Why doesn't Phaser report an R-factor? The R-factor is far less sensitive than the TFZ and LLG scores, especially when searching for remote homologs or a small part of the overall scattering mass. Phaser does record R-factors for the rigid-body refinement step towards the end of a run, which can be found in the logfile. However, unless these values are relatively low (< 40%), they are not reliable indicators of solution quality, which is why only the Z-scores and LLG are reported in the GUI.

What if I don't get a good solution? This is also covered in detail in the main Phaser manual, in the section "What to do in difficult cases".

What resolution cutoff should I use? By default Phaser uses all data to 2.5 A. We recommend leaving the resolution alone, but in some cases reducing it may improve results (it will also lead to a significant improvement in speed). The effects of bulk solvent at low resolution are already taken into account internally, so you do not need to specify a low-resolution cutoff either.

Should I use the output MTZ file from Phaser for refinement? No, the amplitudes (Fs) in this file have been corrected for anisotropy, which is helpful for the MR search but may significantly alter them from the experimental values.
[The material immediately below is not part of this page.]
Simulation summary

- Bi2Te3 (R-3m), at 4.5 GPa: LDA shear modulus (Hill average) 34.78 GPa, Young's modulus (Hill average) 89.02 GPa, elastic constant C11 111.8 GPa, elastic constant C12 32.79 GPa, elastic constant C13 55.38 GPa [experimental value: Bi2Te3 (R-3m) at ambient pressure: shear modulus 18 GPa (polycrystal, 300 K, resonant ultrasound), Young's modulus 47 GPa (polycrystal, 300 K, resonant ultrasound), C11 68.5 GPa (280 K, ultrasound), C12 21.77 GPa (single crystal, 300 K), C13 27 GPa (280 K, ultrasound)]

The MTZ file is only useful for map coefficients, but in most cases you will find that much better maps can be obtained by immediately running a round of refinement or automated re-building.

How are the composition and search ensembles related? Technically, they aren't connected. The ensembles are used in the actual MR search; the composition only tells Phaser what to expect for the overall scattering mass of the asymmetric unit (an important factor in the maximum likelihood scoring). Although you may only specify one sequence per component, you can instead provide a molecular weight for a collection of chains. You may also split a model into smaller ensembles (for instance, different domains) while keeping the composition the same, or use a multi-chain search model while specifying a sequence file for each chain.

How can I make Phaser go faster? The new MR_FAST mode will reduce the redundancy of multi-copy TF searches, and can significantly reduce overall runtime. In many cases, adjusting the resolution limit will dramatically increase speed, at some cost to accuracy (depending largely on model similarity).

See the Phaser-MR GUI manual for additional details specific to that interface.

Reference

McCoy AJ, Grosse-Kunstleve RW, Adams PD, Winn Md, Storoni LC, Read RJ. Phaser crystallographic software. J. Appl. Cryst. (2007) 40:658-674.